Tag Archives: google

Google Chat History Downloader

Update 2011-11-09:
Gmail now officially supports downloading chat history via IMAP. Thank’s to Steve for pointing it out. It can be enabled in the “Labels” section of Gmail settings.

Update 2011-08-30:

Based on the comments, this doesn’t work anymore. I’d recommend checking out this thread for solutions: http://www.google.com/support/forum/p/gmail/thread?tid=7a7d2d6da5be047f

I personally have been using a javascript-based solution for exporting recent chat data, which still doesn’t solve the TOS / getting blocked problem. If there is enough interest, I’ll post my code.

_WHAT TO DO_.
1. Using the text on the Google Chat History Downloader, explain in one or two sentences why the update of 2011-08-30 recommends checking out a thread.
2. Check these statements against the text on the Google Chat History Downloader. Answer yes or no for each, depending on whether it agrees with the text, and quote the exact words that decide it. (a) Downloading chat history via IMAP can be enabled in the "Labels" section of Gmail settings. (b) The writer's javascript-based solution solves the problem of getting blocked. (c) The writer will post the code whether or not there is enough interest.

_RECORDS SHOWN_.
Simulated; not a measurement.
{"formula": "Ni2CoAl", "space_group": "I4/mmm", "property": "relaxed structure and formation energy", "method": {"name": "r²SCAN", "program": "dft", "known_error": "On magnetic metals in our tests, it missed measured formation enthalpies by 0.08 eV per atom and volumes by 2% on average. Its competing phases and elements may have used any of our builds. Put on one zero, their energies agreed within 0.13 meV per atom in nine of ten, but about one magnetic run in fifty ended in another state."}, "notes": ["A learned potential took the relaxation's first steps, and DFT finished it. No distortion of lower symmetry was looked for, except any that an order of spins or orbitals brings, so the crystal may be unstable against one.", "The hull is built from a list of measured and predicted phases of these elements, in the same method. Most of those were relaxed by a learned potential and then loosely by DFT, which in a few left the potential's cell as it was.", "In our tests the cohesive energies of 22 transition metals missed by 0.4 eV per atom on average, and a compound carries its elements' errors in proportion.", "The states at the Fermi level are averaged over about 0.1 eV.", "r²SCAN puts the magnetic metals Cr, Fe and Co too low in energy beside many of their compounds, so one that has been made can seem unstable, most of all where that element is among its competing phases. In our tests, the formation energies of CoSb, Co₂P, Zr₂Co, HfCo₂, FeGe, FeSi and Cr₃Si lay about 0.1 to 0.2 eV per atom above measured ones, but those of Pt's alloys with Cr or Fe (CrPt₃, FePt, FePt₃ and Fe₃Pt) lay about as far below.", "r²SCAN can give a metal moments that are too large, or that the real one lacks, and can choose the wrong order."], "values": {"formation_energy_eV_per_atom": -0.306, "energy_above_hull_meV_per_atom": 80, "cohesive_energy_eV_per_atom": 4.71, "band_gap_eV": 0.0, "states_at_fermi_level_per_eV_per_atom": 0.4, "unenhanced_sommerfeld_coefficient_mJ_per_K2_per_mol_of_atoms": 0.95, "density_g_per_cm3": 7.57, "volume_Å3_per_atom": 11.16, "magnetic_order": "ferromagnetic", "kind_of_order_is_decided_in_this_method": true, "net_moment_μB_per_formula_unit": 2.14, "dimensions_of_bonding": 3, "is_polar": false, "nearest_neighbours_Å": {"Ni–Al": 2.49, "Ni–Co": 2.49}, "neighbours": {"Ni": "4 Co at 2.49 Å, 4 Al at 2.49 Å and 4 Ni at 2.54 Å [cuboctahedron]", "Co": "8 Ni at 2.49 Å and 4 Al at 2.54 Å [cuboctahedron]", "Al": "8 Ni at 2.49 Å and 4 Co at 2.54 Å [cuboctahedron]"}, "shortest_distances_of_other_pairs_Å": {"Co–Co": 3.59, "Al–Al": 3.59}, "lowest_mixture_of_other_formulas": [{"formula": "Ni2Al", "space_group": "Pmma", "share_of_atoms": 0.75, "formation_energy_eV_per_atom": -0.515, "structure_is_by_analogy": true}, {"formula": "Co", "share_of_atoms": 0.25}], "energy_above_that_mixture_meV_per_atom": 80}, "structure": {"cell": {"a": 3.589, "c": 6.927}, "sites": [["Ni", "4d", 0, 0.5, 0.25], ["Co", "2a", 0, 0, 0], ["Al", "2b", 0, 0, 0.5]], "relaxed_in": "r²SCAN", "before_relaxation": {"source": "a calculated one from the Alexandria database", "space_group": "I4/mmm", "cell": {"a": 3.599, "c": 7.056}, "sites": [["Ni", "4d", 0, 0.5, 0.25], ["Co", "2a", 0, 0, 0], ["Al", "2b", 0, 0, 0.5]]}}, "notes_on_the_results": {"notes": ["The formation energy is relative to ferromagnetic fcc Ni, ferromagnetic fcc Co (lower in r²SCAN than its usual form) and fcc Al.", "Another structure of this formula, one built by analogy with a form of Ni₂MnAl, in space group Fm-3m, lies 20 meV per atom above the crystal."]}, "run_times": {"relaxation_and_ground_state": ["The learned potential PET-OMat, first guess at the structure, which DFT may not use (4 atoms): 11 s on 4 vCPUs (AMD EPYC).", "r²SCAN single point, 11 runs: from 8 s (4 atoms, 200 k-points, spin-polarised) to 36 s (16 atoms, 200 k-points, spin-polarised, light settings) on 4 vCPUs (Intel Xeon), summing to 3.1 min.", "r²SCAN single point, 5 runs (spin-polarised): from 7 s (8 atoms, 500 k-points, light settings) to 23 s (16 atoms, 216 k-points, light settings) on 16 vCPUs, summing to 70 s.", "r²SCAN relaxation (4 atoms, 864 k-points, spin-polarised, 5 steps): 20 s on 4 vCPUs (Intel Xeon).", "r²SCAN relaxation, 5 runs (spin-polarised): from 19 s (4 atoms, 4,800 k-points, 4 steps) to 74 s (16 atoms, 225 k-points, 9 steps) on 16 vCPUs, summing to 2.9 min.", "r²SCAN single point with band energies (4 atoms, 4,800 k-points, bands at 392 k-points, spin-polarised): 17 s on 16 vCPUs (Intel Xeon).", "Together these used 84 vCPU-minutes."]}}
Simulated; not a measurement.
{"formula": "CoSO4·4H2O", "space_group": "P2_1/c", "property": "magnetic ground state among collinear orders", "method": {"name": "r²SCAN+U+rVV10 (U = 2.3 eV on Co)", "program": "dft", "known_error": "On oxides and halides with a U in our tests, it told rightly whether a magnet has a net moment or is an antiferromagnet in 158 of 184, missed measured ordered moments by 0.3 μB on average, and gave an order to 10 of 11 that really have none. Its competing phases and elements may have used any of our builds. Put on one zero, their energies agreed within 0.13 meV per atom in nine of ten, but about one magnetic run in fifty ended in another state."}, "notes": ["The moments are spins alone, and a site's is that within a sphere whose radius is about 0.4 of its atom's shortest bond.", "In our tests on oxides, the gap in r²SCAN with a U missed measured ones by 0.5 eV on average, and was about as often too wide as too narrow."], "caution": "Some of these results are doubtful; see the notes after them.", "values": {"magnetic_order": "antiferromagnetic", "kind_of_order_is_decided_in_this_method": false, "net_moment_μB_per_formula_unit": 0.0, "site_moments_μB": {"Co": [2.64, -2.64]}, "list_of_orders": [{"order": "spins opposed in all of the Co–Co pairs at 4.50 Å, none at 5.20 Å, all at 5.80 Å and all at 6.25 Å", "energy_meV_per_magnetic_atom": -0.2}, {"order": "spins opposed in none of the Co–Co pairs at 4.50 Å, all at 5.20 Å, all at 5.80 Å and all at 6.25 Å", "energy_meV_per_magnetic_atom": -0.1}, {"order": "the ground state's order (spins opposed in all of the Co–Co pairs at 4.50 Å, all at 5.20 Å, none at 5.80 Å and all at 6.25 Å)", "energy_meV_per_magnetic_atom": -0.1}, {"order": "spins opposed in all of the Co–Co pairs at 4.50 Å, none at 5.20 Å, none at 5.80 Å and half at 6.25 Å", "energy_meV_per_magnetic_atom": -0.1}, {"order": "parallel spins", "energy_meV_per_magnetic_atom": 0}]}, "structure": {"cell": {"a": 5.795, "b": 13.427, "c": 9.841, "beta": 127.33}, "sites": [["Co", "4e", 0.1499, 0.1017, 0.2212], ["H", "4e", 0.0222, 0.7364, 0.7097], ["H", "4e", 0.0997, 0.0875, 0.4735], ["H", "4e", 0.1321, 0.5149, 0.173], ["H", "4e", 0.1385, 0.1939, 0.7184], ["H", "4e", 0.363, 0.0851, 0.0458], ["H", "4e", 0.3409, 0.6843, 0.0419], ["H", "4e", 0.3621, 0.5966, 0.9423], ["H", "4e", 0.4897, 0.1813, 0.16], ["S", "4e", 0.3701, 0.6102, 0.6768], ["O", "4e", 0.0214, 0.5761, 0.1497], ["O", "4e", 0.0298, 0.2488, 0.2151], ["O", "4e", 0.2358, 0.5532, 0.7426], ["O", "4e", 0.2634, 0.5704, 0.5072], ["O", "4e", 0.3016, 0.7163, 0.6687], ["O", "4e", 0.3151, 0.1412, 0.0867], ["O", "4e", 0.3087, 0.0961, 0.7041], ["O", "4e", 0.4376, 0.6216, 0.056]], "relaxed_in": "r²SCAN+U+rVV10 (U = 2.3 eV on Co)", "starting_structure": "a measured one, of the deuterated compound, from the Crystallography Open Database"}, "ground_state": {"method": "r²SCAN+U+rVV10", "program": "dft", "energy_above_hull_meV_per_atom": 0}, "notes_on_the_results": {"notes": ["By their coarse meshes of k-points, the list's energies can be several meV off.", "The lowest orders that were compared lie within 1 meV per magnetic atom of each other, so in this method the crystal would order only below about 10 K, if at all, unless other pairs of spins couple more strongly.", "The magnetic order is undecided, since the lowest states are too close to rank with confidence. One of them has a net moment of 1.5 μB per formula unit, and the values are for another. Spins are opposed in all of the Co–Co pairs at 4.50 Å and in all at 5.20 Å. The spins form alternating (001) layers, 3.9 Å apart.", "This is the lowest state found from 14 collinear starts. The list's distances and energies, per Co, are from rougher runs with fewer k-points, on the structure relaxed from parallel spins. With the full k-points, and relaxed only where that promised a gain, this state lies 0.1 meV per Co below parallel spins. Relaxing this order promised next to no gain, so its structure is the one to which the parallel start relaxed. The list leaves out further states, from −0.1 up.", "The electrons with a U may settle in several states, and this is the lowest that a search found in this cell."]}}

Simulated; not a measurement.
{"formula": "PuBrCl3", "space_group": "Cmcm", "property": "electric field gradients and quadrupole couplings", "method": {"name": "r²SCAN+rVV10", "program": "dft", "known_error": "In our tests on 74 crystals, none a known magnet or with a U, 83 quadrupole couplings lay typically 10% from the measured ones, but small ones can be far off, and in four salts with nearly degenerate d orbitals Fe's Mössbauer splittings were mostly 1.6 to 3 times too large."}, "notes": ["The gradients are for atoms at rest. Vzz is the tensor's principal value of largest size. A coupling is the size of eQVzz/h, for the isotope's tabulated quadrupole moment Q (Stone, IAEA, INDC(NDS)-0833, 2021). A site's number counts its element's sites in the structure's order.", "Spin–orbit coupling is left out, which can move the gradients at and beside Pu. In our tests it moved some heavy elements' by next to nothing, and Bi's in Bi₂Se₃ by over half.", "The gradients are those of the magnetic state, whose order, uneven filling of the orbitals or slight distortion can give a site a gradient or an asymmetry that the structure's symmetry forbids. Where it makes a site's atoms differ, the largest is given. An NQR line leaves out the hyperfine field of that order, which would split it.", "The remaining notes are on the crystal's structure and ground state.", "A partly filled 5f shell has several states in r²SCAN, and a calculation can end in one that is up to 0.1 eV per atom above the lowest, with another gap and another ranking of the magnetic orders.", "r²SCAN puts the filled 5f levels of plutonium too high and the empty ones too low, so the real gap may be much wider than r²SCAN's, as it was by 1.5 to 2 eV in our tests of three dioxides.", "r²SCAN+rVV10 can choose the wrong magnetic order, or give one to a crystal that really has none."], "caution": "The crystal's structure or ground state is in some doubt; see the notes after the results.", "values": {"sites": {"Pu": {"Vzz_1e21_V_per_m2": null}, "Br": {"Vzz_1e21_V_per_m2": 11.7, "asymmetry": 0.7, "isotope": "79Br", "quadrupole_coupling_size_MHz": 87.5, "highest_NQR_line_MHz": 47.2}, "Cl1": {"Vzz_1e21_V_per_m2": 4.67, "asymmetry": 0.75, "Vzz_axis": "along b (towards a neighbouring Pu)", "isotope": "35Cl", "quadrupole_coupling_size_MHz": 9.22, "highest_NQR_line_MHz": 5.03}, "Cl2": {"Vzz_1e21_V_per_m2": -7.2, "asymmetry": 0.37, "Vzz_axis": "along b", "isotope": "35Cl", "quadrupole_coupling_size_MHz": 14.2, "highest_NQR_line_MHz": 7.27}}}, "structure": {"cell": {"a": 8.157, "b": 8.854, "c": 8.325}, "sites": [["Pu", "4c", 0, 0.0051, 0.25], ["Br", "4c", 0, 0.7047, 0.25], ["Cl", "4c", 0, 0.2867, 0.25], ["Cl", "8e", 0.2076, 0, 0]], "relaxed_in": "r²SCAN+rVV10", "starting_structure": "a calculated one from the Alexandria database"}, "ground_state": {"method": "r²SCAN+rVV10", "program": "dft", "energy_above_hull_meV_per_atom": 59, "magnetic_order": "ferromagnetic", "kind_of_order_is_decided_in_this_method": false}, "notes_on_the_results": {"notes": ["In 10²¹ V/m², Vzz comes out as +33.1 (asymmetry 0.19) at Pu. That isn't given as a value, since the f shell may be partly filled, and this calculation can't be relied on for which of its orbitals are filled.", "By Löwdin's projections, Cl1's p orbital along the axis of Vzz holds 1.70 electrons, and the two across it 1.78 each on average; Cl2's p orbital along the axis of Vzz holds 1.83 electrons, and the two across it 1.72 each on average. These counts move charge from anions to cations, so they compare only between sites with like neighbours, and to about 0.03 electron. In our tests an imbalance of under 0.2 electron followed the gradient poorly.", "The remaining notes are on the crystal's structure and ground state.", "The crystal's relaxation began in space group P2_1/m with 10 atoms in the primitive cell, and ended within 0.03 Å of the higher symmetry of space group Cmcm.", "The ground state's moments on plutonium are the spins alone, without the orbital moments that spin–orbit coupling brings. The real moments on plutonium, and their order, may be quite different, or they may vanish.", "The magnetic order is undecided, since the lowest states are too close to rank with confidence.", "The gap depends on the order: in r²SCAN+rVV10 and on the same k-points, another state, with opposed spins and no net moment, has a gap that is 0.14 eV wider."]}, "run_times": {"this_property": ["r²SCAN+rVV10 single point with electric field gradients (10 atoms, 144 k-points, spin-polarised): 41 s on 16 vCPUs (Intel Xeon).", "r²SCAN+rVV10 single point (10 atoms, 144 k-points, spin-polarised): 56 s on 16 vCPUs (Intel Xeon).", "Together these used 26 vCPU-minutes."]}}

_EXPECTED OUTPUTS_.
1. Judging by the comments, the method doesn't work anymore. The update therefore recommends the thread as a place to look for solutions.

2.
(a) Yes: "It can be enabled in the “Labels” section of Gmail settings."
(b) No: "which still doesn’t solve the TOS / getting blocked problem"
(c) No: "If there is enough interest, I’ll post my code."